Lord Jasen of Grumhul, an impoverished young nobleman, has come to the Draelands to find a rich husband to help pay his father’s debts. To the shock of everyone, he ends up attracting the attention of King Rilvor himself, and the dragons who control the magic in the land. Becoming royalty wasn’t something Jasen either expected or wanted, but he can’t control his growing feelings for kind and handsome king. Scheming factions at Court conspire to keep him from Rilvor’s side, and now Jasen has to decide if the chance at true love with Rilvor is worth the burden of being the husband of a king.

This sweet and funny Cinderfella romance is complete at ~85000 words and ends in a solid HEA. After all, true love always wins in fairy tales! 

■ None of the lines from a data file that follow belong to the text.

DFT results

r2SCAN+rVV10 predicts that tetragonal CdIn2SnAs4 in I-42m has a crystallographic density D_x of 5.63 g/cm^3, an E_compound − E_competing phases of 1 meV atom⁻¹ and a cohesive energy (E_coh) of 3.06 eV/atom.

Experimentally, Co2SiO4 (Fd-3m) has a density of 5.17 g/cm³ (spinel). DFT (r2SCAN) predicts that γ-Co2SiO4 has a crystallographic density D_x of 5.18 g/cm^3, an E_compound − E_competing phases of 82 meV atom⁻¹ and a cohesive energy (E_coh) of 5.54 eV/atom.

DFT (r2SCAN) gives Ga5Ge in Cmmm a crystallographic density D_x of 6.44 g/cm^3, an E_compound − E_competing phases of 202 meV atom⁻¹, a cohesive energy (E_coh) of 2.81 eV/atom and a N(E_F) of 0.36 per eV per atom.

r2SCANh predicts that cubic Mg32Si15B in Im-3m has a crystallographic density D_x of 2.01 g/cm^3 and an E_compound − E_competing phases of 34 meV atom⁻¹.

r2SCAN0 predicts that TlMg8Sc15O32 in R-3m (no spin) has a crystallographic density D_x of 3.95 g/cm^3.

When ZrO2 (P42/nmc) is measured, the density is 6.09 g/cm³ (tetragonal, ceramic, Y2O3-stabilised). When ZrO2 (phase not stated) is measured, the cohesive energy is 7.573 eV per atom (heats of formation). DFT (r2SCAN) predicts that ZrO2 in P42/nmc has a crystallographic density D_x of 6.04 g/cm^3, an E_compound − E_competing phases of 27 meV atom⁻¹ and a cohesive energy (E_coh) of 7.49 eV/atom.

DFT (r2SCAN) predicts that trigonal Ca2Au6Sn in P-3m1 has a crystallographic density D_x of 11.78 g/cm^3, an E_compound − E_competing phases of 6 meV atom⁻¹, a cohesive energy (E_coh) of 3.68 eV/atom and a N(E_F) of 0.30 per eV per atom.

r2SCAN+U predicts that triclinic Sr4Ca3CdCo4(PO4)8 in P1 has a crystallographic density D_x of 4.01 g/cm^3 and an E_compound − E_competing phases of 13 meV atom⁻¹.

When GdVO4 (zircon, I41/amd) is measured, the density is 5.48 g/cm³ (single crystal). DFT (r2SCAN) gives tetragonal GdVO4 in I41/a a crystallographic density D_x of 6.18 g/cm^3, an E_compound − E_competing phases of 22 meV atom⁻¹ and a cohesive energy (E_coh) of 6.57 eV/atom.

DFT (r2SCAN) gives Mg3In2Se6 in R3 a crystallographic density D_x of 4.15 g/cm^3, an E_compound − E_competing phases of 27 meV atom⁻¹ and a cohesive energy (E_coh) of 3.39 eV/atom.

DFT (r2SCAN) gives triclinic Pd15MoSe32 in P-1 a crystallographic density D_x of 7.00 g/cm^3, an E_compound − E_competing phases of 54 meV atom⁻¹, a cohesive energy (E_coh) of 3.38 eV/atom and a N(E_F) of 0.17 per eV per atom.

DFT (r2SCAN) predicts that tetragonal La8Hf15Ir16Hg in P-4m2 (no spin) has a crystallographic density D_x of 13.11 g/cm^3, a cohesive energy (E_coh) of 6.90 eV/atom and a N(E_F) of 0.801 per eV per atom.

DFT (r2SCAN) predicts that orthorhombic Hf3SnC in Cmcm has a crystallographic density D_x of 12.17 g/cm^3, an E_compound − E_competing phases of -26 meV atom⁻¹, a cohesive energy (E_coh) of 6.71 eV/atom and a N(E_F) of 0.41 per eV per atom.

DFT (r2SCAN) predicts that rhombohedral GeVO2 in R-3m has a crystallographic density D_x of 5.43 g/cm^3, an E_compound − E_competing phases of 184 meV atom⁻¹, a cohesive energy (E_coh) of 5.38 eV/atom and a N(E_F) of 0.18 per eV per atom.

r2SCAN+rVV10 predicts that CaIn2Te4 in I-4 has a crystallographic density D_x of 5.10 g/cm^3 and a cohesive energy (E_coh) of 3.26 eV/atom.

DFT (r2SCAN) gives Zn2SnSe4 in I-4 a crystallographic density D_x of 5.23 g/cm^3, an E_compound − E_competing phases of 22 meV atom⁻¹ and a cohesive energy (E_coh) of 2.98 eV/atom.

DFT (r2SCAN) predicts that orthorhombic YIrGa in Pnma has a crystallographic density D_x of 10.25 g/cm^3, an E_compound − E_competing phases of -26 meV atom⁻¹, a cohesive energy (E_coh) of 5.64 eV/atom and a N(E_F) of 0.55 per eV per atom.

DFT (r2SCAN) gives monoclinic InNb3O9 in P21 a crystallographic density D_x of 5.66 g/cm^3, an E_compound − E_competing phases of 58 meV atom⁻¹ and a cohesive energy (E_coh) of 6.29 eV/atom.

r2SCAN+rVV10 predicts that monoclinic Cu2GaAlSe2S2 in C2 has a crystallographic density D_x of 4.67 g/cm^3, an E_compound − E_competing phases of 29 meV atom⁻¹ and a cohesive energy (E_coh) of 4.06 eV/atom.

DFT (r2SCAN) gives hexagonal SrAgP in P63/mmc a crystallographic density D_x of 5.37 g/cm^3, an E_compound − E_competing phases of -56 meV atom⁻¹ and a cohesive energy (E_coh) of 3.57 eV/atom.

r2SCAN+rVV10 predicts that orthorhombic Ca3YTe4 in Cmmm has a crystallographic density D_x of 4.84 g/cm^3, an E_compound − E_competing phases of 21 meV atom⁻¹, a cohesive energy (E_coh) of 4.44 eV/atom and a N(E_F) of 0.28 per eV per atom.

As measured, Mn2TeO6 (P42/mnm) has a density of 5.69 g/cm³ (trirutile, powder, 293 K, pycnometry). r2SCAN+U predicts that Mn2TeO6 in P42/mnm has a crystallographic density D_x of 5.61 g/cm^3 and an E_compound − E_competing phases of -40 meV atom⁻¹.

DFT (r2SCAN) gives orthorhombic NiZr12Sn3O32 in Fmm2 (no spin) a crystallographic density D_x of 6.19 g/cm^3 and a cohesive energy (E_coh) of 6.76 eV/atom.

As measured, BaSnF4 (P4/nmm) has a density of 5.15 g/cm³ (tetragonal, X-ray density). r2SCAN+rVV10 predicts that tetragonal BaSnF4 in P4/nmm has a crystallographic density D_x of 5.49 g/cm^3, an E_compound − E_competing phases of -40 meV atom⁻¹ and a cohesive energy (E_coh) of 4.93 eV/atom.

Blurb taken from book blurb

My thoughts

I’ve previously read Consorting with Dragons in 2016 as a novella and was so excited to see that it had been revised and extended into a full novel.

What was a big draw for this excitement was that Lord Jasen was such a distinct, sarcastic, and sweetly cynical character. It’s a tough thing to do, to have a character be sweetly cynical – the emotional vulnerability yet almost resigned expectation of being hurt for me, can blend together to make a nuanced and beautifully moving character.

Add to this sweet cynicism, an open and emotional romantic lead, a fantasy setting full of magic and dragons, and you have an almost perfect story but when you add a Cinderella style happy ending – you have a story that I could not put down.

Not only did I enjoy all aspects of the story, from the characters, to the emotional arch of the story line, I found the writing style of Trevor to be very engaging and deeply rewarding. While I did listen to the audio book version, I found the narrator to be an asset to the story telling and often found myself, sitting in a hot car waiting for chapters to finish.

If you haven’t figured it out by now, I LOVED Consorting with Dragons and was so happy to have rediscovered this extended novel. I could not have picked a better selection for my Cinder(fella) square.

The Trope

Who doesn’t like a good rags to riches story? There is just something so inherently satisfying about the Cinderella trope. It is almost the ultimate happy ending. Not only does the main character get a happy and romantic ending, but all their financial and personal woes are solved as well. I mean, we can dream can’t we?

In this challenge, I left it open to be either a Cinderella or a Cinderfella story line. The only difference other than the f is that instead of a female main character, the ‘Cinderella’ character is male. Thus the Cinderfella.